MSU researchers say small Asian dinosaur actually a juvenile tyrannosaur, not separate species

Montana State University: MSU researchers say small Asian dinosaur actually a juvenile tyrannosaur, not separate species

BOZEMAN -- New research from Montana State University's Museum of the Rockies is helping unravel the evolutionary history of the iconic tyrannosaurid dinosaurs, according to MSU scientists who reviewed past findings about a small dinosaur from Asia.

The small-bodied tyrannosaur named Raptorex kriegsteini - about 10 feet long -- was named in 2009 by University of Chicago professor Paul Sereno and colleagues, and was described as having originated during the Lower Cretaceous of China, around 130 million years ago. The Raptorex was important because it seemed to show that characteristic features of tyrannosaurids, such as the short two-fingered arms, were acquired some 50 million years before previously thought. As a result, Tyrannosaurus was relegated to being just a particularly large, brutish version of a much older body plan.

However, Museum of the Rockies researcher Denver Fowler and colleagues showed in a paper published June 29 in the journal PLoS One that key supporting evidence was misinterpreted by the original Raptorex authors, and that the old ideas might not have been so wrong after all.

"No one knows precisely where the Raptorex skeleton was dug up, because it was collected illegally and smuggled out of Asia" Fowler said. "The age and location stated had to be inferred from fossils found with the skeleton.

"Basically, the entire age assessment boils down to a single fish vertebra, which was misidentified as belonging to Lycoptera: a species from 130 million years ago. However, the morphology is actually very different," Fowler said.

The MSU scientists said other essential details of the original description were also misinterpreted.

"Raptorex was justified as a new small-bodied species because thin sections of the limb bones were supposed to show that it was a small-bodied adult or subadult," Fowler continued, "But we looked at the images published by Sereno et al., and the story just didn't fit."

The researchers found that the Raptorex specimen was a juvenile, and still growing rapidly when it died, Fowler said.

"All these clues pointed to the fact that 'Raptorex' was actually a juvenile of a large-bodied Late Cretaceous species rather than an adult from the Early Cretaceous. It looks almost identical to a juvenile Tarbosaurus bataar recently described from the Late Cretaceous of Mongolia, suggesting that it is either also a Tarbosaurus bataar, or another closely related species," Fowler said.

He added that a more serious side to the research is that the type specimen was due to be repatriated to China, from which it was assumed to have been stolen, but actually it is more likely the specimen was illegally removed from neighboring Mongolia.
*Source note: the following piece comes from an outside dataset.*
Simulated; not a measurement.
{"material": "amorphous Mg₀.₅Y₀.₅O₀.₉₁N₀.₂₃ on monolayer WS₂", "family": "amorphous insulators on monolayer channels", "design": {"channel": "WS2", "host": "Y", "guest": "Mg", "share": 0.5, "nitrogen": 0.2}, "what": "one periodic stack of amorphous Mg₀.₅Y₀.₅O₀.₉₁N₀.₂₃ and monolayer WS₂, with two interfaces", "formula": "Mg29W12Y29H8N13O57S24", "method": "A stack is periodic, with one perfect trigonal prismatic sheet of 12 formula units between the two faces of a film of the insulator. The film was melted and quenched alone by the learned potential PET-MAD, with every mass set to 25 u, and four hydrogens on each face, which extra anions balance (two H₂O in an oxide). Restraints kept it within 21 Å, the anions apart, and each hydrogen on an anion near its face. That potential, with D3's dispersion, laid the sheet on the film and set the stack's height. Then r²SCAN+rVV10 relaxed its atoms for up to about eight steps at Γ, and r²SCAN at one other k-point lined up the sheet and the film's middle by the potentials at their atoms. The insulator's edges are medians over 6 cells of the glass alone, which PET-MAD quenched and r²SCAN relaxed. They are from PBE0 with 1/ε∞ of exact exchange, in one snapshot of PET-MAD's zero-point and 300 K vibrations. The sheet is cut from the 2H crystal, as r²SCAN+rVV10 relaxes that. Its edges are the free sheet's in HSE06, each moved as spin–orbit coupling moves r²SCAN's. The code is our DFT code, but for the crystal, the spin–orbit shifts and the glass's ε∞, which are VASP's.", "check_against_measurements": {"summary": "This method failed its check, against 20 barriers for holes by photoemission on MoS₂ and WS₂ of one or more layers. A change of insulator was 1.31 eV off (root mean square), where 0.5 was allowed and predicting no change gives 1.28. The values were 1.0 eV off, and the worst, one each of TiO₂ and ZnO, 2.5 eV. Three changes of channel on silica were 0.95 eV off, against 0.57. Six conduction edges by internal photoemission were from 0.4 eV too low to 1.4 eV too high. These figures are from before hydrogen was tethered to the anions in the melt. The channel's gap, which the barrier for electrons subtracts, is unchecked, as are the density, the permittivity and the bonds.", "properties": {}}, "caveats": ["The barriers rest on the dipoles of the film's faces, which the potential and the assumed amount of hydrogen set, and the standard errors leave that out. The potential feels no long-range field, and nothing keeps a film unpolarised. So a stack's barriers are for the film's middle, between faces whose own can differ by 2 eV. An insulator that is grown on a sheet may meet it quite differently, and its screening of the sheet's gap isn't included.", "A stack has a gap if r²SCAN gives it over 0.3 eV at its one k-point. The others are averaged in, and the mean is unsound if they are the majority.", "By our own rule, a cell is partly crystallised if its cations' strongest Bragg peak is over half a perfect crystal's. Glassy ones have 0.15 to 0.4 of it, and some lie between.", "The hybrid's gaps of these glasses can miss those of real films by about 2 eV either way. Silica's is 9.9 eV against a measured 8.9 (Afanas'ev and Stesmans, 2000).", "The quick quench leaves defects in some films, such as molecules of water, or silicon with under four anions."], "against_photoemission": "This very pair wasn't compared. In the check's Y₂O₃ on monolayer WS₂, the barrier for holes is 1.40 eV below one group's measured value. Nitrogen moves the valence edge, and this design may miss by another amount.", "this_stack": {"electron_barrier_ev": 2.601, "hole_barrier_ev": -0.731, "r2scan_gap_at_one_k_point_ev": 0.542}, "mean_of_all_stacks": {"electron_barrier_ev": null, "hole_barrier_ev": null, "percent_with_a_gap": 31.25}, "partly_crystallised": false, "strongest_bragg_peak_of_the_cations": 0.28, "closest_pair_across_without_hydrogen": {"atoms": "S–O", "angstrom": 2.74}, "hydrogens_on_no_anion": 0, "oxygens_with_two_or_more_hydrogens": 0, "quench_ps": 15.6, "structure_from_learned_potential": {"lattice_angstrom": [[10.97, 0.0, 0.0], [-5.485, 9.5, 0.0], [0.0, 0.0, 25.574]], "sites_fractional": [["W", 0.1553, 0.6568, 0.0604], ["S", 0.8236, 0.3251, 0.9979], ["S", 0.8199, 0.3222, 0.1205], ["W", 0.3211, 0.9905, 0.0594], ["S", 0.9873, 0.6565, 0.9995], ["S", 0.9875, 0.6564, 0.1207], ["W", 0.1531, 0.1553, 0.0595], ["S", 0.8203, 0.8238, 0.9993], ["S", 0.8203, 0.8232, 0.1216], ["W", 0.321, 0.4906, 0.0602], ["S", 0.985, 0.1547, 0.9998], ["S", 0.9886, 0.1571, 0.1209], ["W", 0.4884, 0.8224, 0.0602], ["S", 0.1548, 0.4898, 0.9987], ["S", 0.1544, 0.4902, 0.1217], ["W", 0.4898, 0.3245, 0.0586], ["S", 0.1525, 0.9884, 0.9978], ["S", 0.1526, 0.9891, 0.1198], ["W", 0.654, 0.656, 0.0603], ["S", 0.3205, 0.3232, 0.999], ["S", 0.3216, 0.3223, 0.1202], ["W", 0.8203, 0.9891, 0.0606], ["S", 0.4879, 0.6563, 0.9987], ["S", 0.4869, 0.6558, 0.1217], ["W", 0.6567, 0.1575, 0.0578], ["S", 0.3244, 0.8248, 0.0002], ["S", 0.3226, 0.8256, 0.1213], ["W", 0.8202, 0.4894, 0.0598], ["S", 0.488, 0.1559, 0.9971], ["S", 0.4922, 0.1576, 0.1181], ["W", 0.9862, 0.8226, 0.0597], ["S", 0.6558, 0.4918, 0.9981], ["S", 0.6536, 0.4887, 0.1211], ["W", 0.988, 0.3238, 0.0601], ["S", 0.6554, 0.9881, 0.9982], ["S", 0.6525, 0.9913, 0.1202], ["Mg", 0.1995, 0.3694, 0.7581], ["O", 0.6617, 0.4469, 0.7683], ["O", 0.6042, 0.2759, 0.5379], ["Mg", 0.2276, 0.982, 0.4385], ["O", 0.7073, 0.8822, 0.5705], ["Y", 0.2802, 0.6265, 0.6554], ["O", 0.3801, 0.9682, 0.3012], ["O", 0.1364, 0.0819, 0.2949], ["Y", 0.9183, 0.2467, 0.6913], ["O", 0.3516, 0.3442, 0.7296], ["Y", 0.2235, 0.7844, 0.5448], ["O", 0.4292, 0.6602, 0.5882], ["Y", 0.9938, 0.8808, 0.6792], ["Mg", 0.2997, 0.5893, 0.3941], ["Mg", 0.1268, 0.6022, 0.8354], ["O", 0.818, 0.0057, 0.8279], ["O", 0.6197, 0.4167, 0.4281], ["O", 0.4423, 0.961, 0.5174], ["O", 0.5179, 0.4859, 0.5364], ["Y", 0.9999, 0.9795, 0.8496], ["O", 0.2663, 0.7798, 0.7887], ["Mg", 0.6658, 0.0535, 0.817], ["O", 0.1122, 0.5838, 0.5893], ["Mg", 0.2848, 0.0107, 0.6373], ["N", 0.3363, 0.0828, 0.2173], ["Y", 0.5221, 0.8965, 0.5812], ["Mg", 0.4245, 0.3121, 0.6641], ["Mg", 0.6765, 0.2788, 0.7598], ["Mg", 0.1089, 0.8129, 0.7706], ["O", 0.8297, 0.7789, 0.8798], ["N", 0.7994, 0.3577, 0.6947], ["Mg", 0.4201, 0.349, 0.415], ["O", 0.304, 0.2049, 0.6059], ["Y", 0.296, 0.1479, 0.7728], ["Mg", 0.9825, 0.5209, 0.7307], ["O", 0.3455, 0.8585, 0.6327], ["Mg", 0.7309, 0.9184, 0.2679], ["Mg", 0.2504, 0.8448, 0.3501], ["O", 0.479, 0.6807, 0.3547], ["N", 0.0898, 0.8575, 0.6035], ["O", 0.7618, 0.8078, 0.6671], ["N", 0.1684, 0.6406, 0.3594], ["O", 0.9601, 0.6653, 0.6938], ["Y", 0.8011, 0.9355, 0.4962], ["N", 0.1187, 0.4501, 0.7068], ["Mg", 0.7871, 0.9829, 0.6333], ["O", 0.0199, 0.0423, 0.529], ["O", 0.9158, 0.2003, 0.4802], ["Y", 0.358, 0.9295, 0.8539], ["Y", 0.4997, 0.0145, 0.2309], ["Mg", 0.7941, 0.1932, 0.2884], ["O", 0.3964, 0.2911, 0.8485], ["Mg", 0.4476, 0.8567, 0.4526], ["Mg", 0.5414, 0.04, 0.3505], ["Mg", 0.3457, 0.1339, 0.294], ["Mg", 0.0014, 0.9507, 0.348], ["O", 0.2315, 0.4619, 0.2812], ["O", 0.7088, 0.058, 0.7399], ["O", 0.6678, 0.212, 0.391], ["O", 0.649, 0.0479, 0.6387], ["O", 0.0999, 0.1741, 0.7854], ["O", 0.9616, 0.2982, 0.3305], ["O", 0.7812, 0.5248, 0.5995], ["O", 0.9137, 0.4949, 0.4827], ["O", 0.186, 0.9692, 0.8274], ["Mg", 0.7545, 0.5169, 0.6867], ["Mg", 0.8265, 0.6778, 0.2856], ["O", 0.5756, 0.5069, 0.6673], ["Y", 0.9915, 0.3888, 0.5342], ["N", 0.2139, 0.4761, 0.8293], ["Y", 0.1321, 0.2088, 0.465], ["O", 0.815, 0.2659, 0.82], ["O", 0.7022, 0.0146, 0.3285], ["Mg", 0.4159, 0.275, 0.5409], ["Mg", 0.9989, 0.8577, 0.5373], ["Y", 0.0979, 0.1802, 0.5948], ["O", 0.6227, 0.5529, 0.2654], ["O", 0.1122, 0.8283, 0.4866], ["N", 0.5205, 0.8688, 0.8522], ["O", 0.0126, 0.101, 0.3933], ["O", 0.3919, 0.9682, 0.4078], ["O", 0.5353, 0.8243, 0.2423], ["Y", 0.6523, 0.3728, 0.3428], ["O", 0.098, 0.8634, 0.3816], ["N", 0.2694, 0.6684, 0.4731], ["Y", 0.0529, 0.5105, 0.2985], ["O", 0.5, 0.1032, 0.7869], ["Y", 0.061, 0.6576, 0.4298], ["Y", 0.2615, 0.3613, 0.8868], ["O", 0.9744, 0.079, 0.6641], ["O", 0.8053, 0.8285, 0.3187], ["Y", 0.7349, 0.8674, 0.7478], ["N", 0.1696, 0.733, 0.8969], ["Y", 0.7244, 0.5054, 0.5051], ["O", 0.8022, 0.7344, 0.5153], ["O", 0.2111, 0.9744, 0.7136], ["Mg", 0.9733, 0.2165, 0.8306], ["O", 0.4608, 0.7609, 0.7128], ["Y", 0.4878, 0.9783, 0.7088], ["O", 0.9098, 0.2498, 0.6025], ["O", 0.9771, 0.7899, 0.2338], ["N", 0.3336, 0.1793, 0.4686], ["Y", 0.4516, 0.6187, 0.2765], ["Mg", 0.1278, 0.9865, 0.2291], ["O", 0.976, 0.6036, 0.7989], ["O", 0.0672, 0.1833, 0.8911], ["O", 0.6243, 0.2047, 0.2822], ["O", 0.925, 0.8384, 0.7694], ["Mg", 0.6611, 0.8365, 0.3693], ["O", 0.4831, 0.1659, 0.6667], ["O", 0.8603, 0.5322, 0.3146], ["Y", 0.4067, 0.6875, 0.7964], ["Y", 0.643, 0.651, 0.5994], ["Mg", 0.9816, 0.6398, 0.6188], ["O", 0.8039, 0.094, 0.2282], ["Y", 0.6849, 0.2651, 0.6196], ["Y", 0.8324, 0.1531, 0.4014], ["O", 0.413, 0.2957, 0.3396], ["N", 0.6092, 0.6761, 0.7947], ["Y", 0.174, 0.2835, 0.3357], ["O", 0.1769, 0.355, 0.5376], ["N", 0.6573, 0.9315, 0.4367], ["N", 0.2683, 0.4014, 0.4187], ["Y", 0.3562, 0.5393, 0.5086], ["Mg", 0.6759, 0.8197, 0.8641], ["Mg", 0.5344, 0.5098, 0.7437], ["Y", 0.797, 0.6381, 0.815], ["Y", 0.5334, 0.1626, 0.4629], ["H", 0.9676, 0.7401, 0.2015], ["H", 0.6085, 0.4913, 0.2364], ["H", 0.3594, 0.1609, 0.1911], ["H", 0.8557, 0.1241, 0.196], ["H", 0.0881, 0.7473, 0.9068], ["H", 0.8276, 0.3388, 0.844], ["H", 0.1913, 0.6951, 0.9294], ["H", 0.4938, 0.3507, 0.8386]]}, "structure_after_r2scan": {"lattice_angstrom": [[10.97, 0.0, 0.0], [-5.485, 9.5, 0.0], [0.0, 0.0, 25.574]], "sites_fractional": [["W", 0.145, 0.5648, 0.0538], ["S", 0.8122, 0.2311, 0.9902], ["S", 0.8105, 0.2298, 0.1123], ["W", 0.3108, 0.8972, 0.0533], ["S", 0.977, 0.5644, 0.9925], ["S", 0.9763, 0.5624, 0.115], ["W", 0.1425, 0.0638, 0.0536], ["S", 0.8103, 0.7289, 0.9927], ["S", 0.8085, 0.7281, 0.1154], ["W", 0.31, 0.3987, 0.0523], ["S", 0.9751, 0.0601, 0.9918], ["S", 0.977, 0.0643, 0.1153], ["W", 0.4788, 0.7306, 0.0537], ["S", 0.1437, 0.3997, 0.9913], ["S", 0.1434, 0.3963, 0.1142], ["W", 0.4775, 0.2301, 0.0523], ["S", 0.143, 0.8988, 0.9929], ["S", 0.1452, 0.8984, 0.115], ["W", 0.6432, 0.5622, 0.0534], ["S", 0.3089, 0.2299, 0.9911], ["S", 0.311, 0.2334, 0.1128], ["W", 0.8106, 0.8955, 0.054], ["S", 0.4783, 0.5648, 0.9912], ["S", 0.4764, 0.5628, 0.1148], ["W", 0.6446, 0.0624, 0.051], ["S", 0.3146, 0.7313, 0.993], ["S", 0.312, 0.7314, 0.1154], ["W", 0.8097, 0.3968, 0.0526], ["S", 0.4755, 0.0618, 0.9902], ["S", 0.4805, 0.0638, 0.1134], ["W", 0.9768, 0.7308, 0.054], ["S", 0.6438, 0.3973, 0.991], ["S", 0.6428, 0.3949, 0.1145], ["W", 0.9782, 0.2297, 0.052], ["S", 0.6455, 0.8942, 0.9909], ["S", 0.6444, 0.8985, 0.1144], ["Mg", 0.2098, 0.4054, 0.7616], ["O", 0.6688, 0.4787, 0.7711], ["O", 0.6041, 0.3011, 0.54], ["Mg", 0.2253, 0.004, 0.4407], ["O", 0.7111, 0.909, 0.5721], ["Y", 0.2847, 0.6577, 0.6588], ["O", 0.3728, 0.9782, 0.3021], ["O", 0.1455, 0.0966, 0.2967], ["Y", 0.9215, 0.2764, 0.6926], ["O", 0.358, 0.3727, 0.7329], ["Y", 0.2291, 0.8121, 0.5485], ["O", 0.4317, 0.6869, 0.5915], ["Y", 0.0012, 0.9088, 0.6816], ["Mg", 0.3011, 0.6087, 0.3963], ["Mg", 0.1394, 0.6372, 0.8365], ["O", 0.8307, 0.0423, 0.8286], ["O", 0.6184, 0.4383, 0.4299], ["O", 0.4477, 0.9871, 0.5192], ["O", 0.5196, 0.5111, 0.5388], ["Y", 0.0109, 0.0141, 0.8528], ["O", 0.2771, 0.8147, 0.7928], ["Mg", 0.6754, 0.0894, 0.8181], ["O", 0.1163, 0.6094, 0.5922], ["Mg", 0.29, 0.0404, 0.6396], ["N", 0.3389, 0.0873, 0.2131], ["Y", 0.5269, 0.9236, 0.5834], ["Mg", 0.4274, 0.3424, 0.6657], ["Mg", 0.6814, 0.31, 0.7605], ["Mg", 0.1186, 0.847, 0.7743], ["O", 0.8405, 0.815, 0.8835], ["N", 0.8024, 0.3862, 0.6955], ["Mg", 0.4181, 0.3711, 0.4153], ["O", 0.3054, 0.2315, 0.6082], ["Y", 0.3174, 0.1803, 0.7755], ["Mg", 0.9849, 0.5487, 0.7332], ["O", 0.3514, 0.8884, 0.6351], ["Mg", 0.7242, 0.9323, 0.2683], ["Mg", 0.2442, 0.8617, 0.3528], ["O", 0.4795, 0.6932, 0.3557], ["N", 0.0946, 0.8842, 0.6065], ["O", 0.769, 0.8361, 0.6686], ["N", 0.1655, 0.6562, 0.3617], ["O", 0.9616, 0.6923, 0.6962], ["Y", 0.8038, 0.959, 0.4974], ["N", 0.1231, 0.4791, 0.7102], ["Mg", 0.7933, 0.0117, 0.6347], ["O", 0.0208, 0.0663, 0.531], ["O", 0.9148, 0.2226, 0.4815], ["Y", 0.3681, 0.9641, 0.8574], ["Y", 0.4997, 0.0173, 0.2355], ["Mg", 0.7805, 0.2129, 0.2906], ["O", 0.4235, 0.3198, 0.8512], ["Mg", 0.4495, 0.8798, 0.4549], ["Mg", 0.535, 0.0592, 0.3534], ["Mg", 0.3643, 0.1613, 0.292], ["Mg", 0.0019, 0.9678, 0.3495], ["O", 0.2262, 0.4746, 0.2808], ["O", 0.7149, 0.0873, 0.7417], ["O", 0.6681, 0.2323, 0.3923], ["O", 0.6532, 0.0756, 0.6408], ["O", 0.1361, 0.2275, 0.803], ["O", 0.9541, 0.3096, 0.3299], ["O", 0.7833, 0.5509, 0.6013], ["O", 0.9144, 0.5187, 0.4863], ["O", 0.1976, 0.0049, 0.8312], ["Mg", 0.7576, 0.545, 0.6877], ["Mg", 0.8253, 0.6946, 0.2846], ["O", 0.5793, 0.5367, 0.6694], ["Y", 0.993, 0.4115, 0.536], ["N", 0.2334, 0.5178, 0.833], ["Y", 0.1313, 0.2315, 0.4659], ["O", 0.8262, 0.3018, 0.8205], ["O", 0.6891, 0.0281, 0.327], ["Mg", 0.4161, 0.2998, 0.5426], ["Mg", 0.0021, 0.8827, 0.5402], ["Y", 0.099, 0.2044, 0.5965], ["O", 0.6235, 0.5701, 0.2641], ["O", 0.1161, 0.8524, 0.4903], ["N", 0.5338, 0.9075, 0.8568], ["O", 0.0092, 0.1169, 0.3945], ["O", 0.3887, 0.988, 0.41], ["O", 0.5291, 0.8263, 0.2409], ["Y", 0.6524, 0.3959, 0.346], ["O", 0.0929, 0.8791, 0.3853], ["N", 0.2728, 0.6909, 0.476], ["Y", 0.0515, 0.5258, 0.3012], ["O", 0.5083, 0.1342, 0.7887], ["Y", 0.0688, 0.6792, 0.4349], ["Y", 0.264, 0.3716, 0.8792], ["O", 0.9793, 0.1074,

"One of my coauthors spoke to the original seller of the specimen and he told us it was sold as a juvenile Tarbosaurus from Mongolia," Fowler said. "I do not know where the idea came from that it was Chinese."

"This highlights the problems of dealing with stolen specimens that have none of the essential data," Fowler said.

The MSU research used new "Unified Frames of Reference" analytical methods devised by Jack Horner, Regents Professor of Paleontology at the Museum of the Rockies and co-author on the paper. Fowler said this holistic approach is facilitating great leaps in paleontologists' ability to classify dinosaurs, and reveal evolution patterns.

"We're really only beginning to understand the severe changes that dinosaurs went through as they grew up, and this means that many skeletons of young or especially old animals are being described as new species, when they are actually just growth stages of already recognized species," Fowler said.

"It is important that we get the taxonomy of dinosaurs correct because all subsequent research is dependent on this," he continued. "What our research shows is that the old hypothesis about tyrannosaurs gradually acquiring their unique characteristics is correct or is yet to be falsified."

Other co-authors on the paper were Holly Woodward and Elizabeth Freedman of the Museum of the Rockies and MSU's Department of Earth Sciences, and Peter Larson from the Black Hills Institute of Geological Research, Inc., and the University of Manchester in Britain.